##### SELECTED EXTRACT

Traditional Chinese sentiment analysis tool based on BERT.
Project description
senti_c (Traditional Chinese sentiment analysis tool based on BERT)
Introduction
senti_c is a sentiment analysis tool constructed based on the transformer-based Bidirectional Encoder Representations from Transformers (BERT). We adopted the bert-base-chinese pre-trained model provided by Huggingface transformer implementation.
senti_c provides two functions:
- Sentence-level sentiment classification.
- Aspect extraction and aspect-based sentiment analysis.
If you use senti_c, please cite our work:
Yu-Ting Tu, 2020, Developing Sentiment Analysis Toolkit for Traditional Chinese Using Sequential Transfer Learning, (Master Thesis), Retrieved from https://hdl.handle.net/11296/er7s7w.

##########

### [AIM OF THE TASK]
Use the project description of senti_c to answer these questions.
1. Which pre-trained model was adopted for senti_c?
2. What two functions does senti_c provide?
3. In what year is the thesis to be cited dated?

##### DATASET EXTRACT

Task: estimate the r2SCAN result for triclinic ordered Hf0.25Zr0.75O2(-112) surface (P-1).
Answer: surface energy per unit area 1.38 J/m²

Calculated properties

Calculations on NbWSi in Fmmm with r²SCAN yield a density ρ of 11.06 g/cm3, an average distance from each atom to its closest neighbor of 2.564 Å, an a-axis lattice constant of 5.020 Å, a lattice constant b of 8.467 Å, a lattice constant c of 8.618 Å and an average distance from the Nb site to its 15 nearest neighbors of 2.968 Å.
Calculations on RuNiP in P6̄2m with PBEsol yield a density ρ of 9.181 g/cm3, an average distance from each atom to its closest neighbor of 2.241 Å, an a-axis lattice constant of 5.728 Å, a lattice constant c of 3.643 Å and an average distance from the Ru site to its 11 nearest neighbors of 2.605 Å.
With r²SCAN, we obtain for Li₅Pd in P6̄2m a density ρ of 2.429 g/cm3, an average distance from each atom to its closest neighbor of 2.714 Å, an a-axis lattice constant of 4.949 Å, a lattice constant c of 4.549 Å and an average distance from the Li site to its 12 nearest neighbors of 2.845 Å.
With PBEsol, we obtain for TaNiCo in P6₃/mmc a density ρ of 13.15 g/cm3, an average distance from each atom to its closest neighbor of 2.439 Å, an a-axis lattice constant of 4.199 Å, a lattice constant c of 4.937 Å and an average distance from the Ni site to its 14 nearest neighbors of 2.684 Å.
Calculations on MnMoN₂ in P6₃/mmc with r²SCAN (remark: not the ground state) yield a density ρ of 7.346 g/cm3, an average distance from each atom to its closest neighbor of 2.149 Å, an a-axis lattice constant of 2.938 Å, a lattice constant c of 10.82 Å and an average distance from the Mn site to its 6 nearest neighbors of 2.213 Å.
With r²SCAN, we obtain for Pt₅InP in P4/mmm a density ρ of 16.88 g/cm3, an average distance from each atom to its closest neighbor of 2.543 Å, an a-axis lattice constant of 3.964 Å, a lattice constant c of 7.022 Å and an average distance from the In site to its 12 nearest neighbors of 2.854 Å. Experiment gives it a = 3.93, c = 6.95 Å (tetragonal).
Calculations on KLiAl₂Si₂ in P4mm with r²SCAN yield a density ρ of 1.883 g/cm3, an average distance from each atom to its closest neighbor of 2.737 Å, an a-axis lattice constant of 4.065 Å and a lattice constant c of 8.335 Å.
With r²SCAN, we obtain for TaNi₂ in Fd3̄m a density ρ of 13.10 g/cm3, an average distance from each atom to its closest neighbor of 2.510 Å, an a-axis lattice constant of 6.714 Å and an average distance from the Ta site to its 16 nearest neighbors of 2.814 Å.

##########

### [ANSWER]
1. The bert-base-chinese pre-trained model provided by Huggingface transformer implementation.
2. Sentence-level sentiment classification, and aspect extraction and aspect-based sentiment analysis.
3. 2020.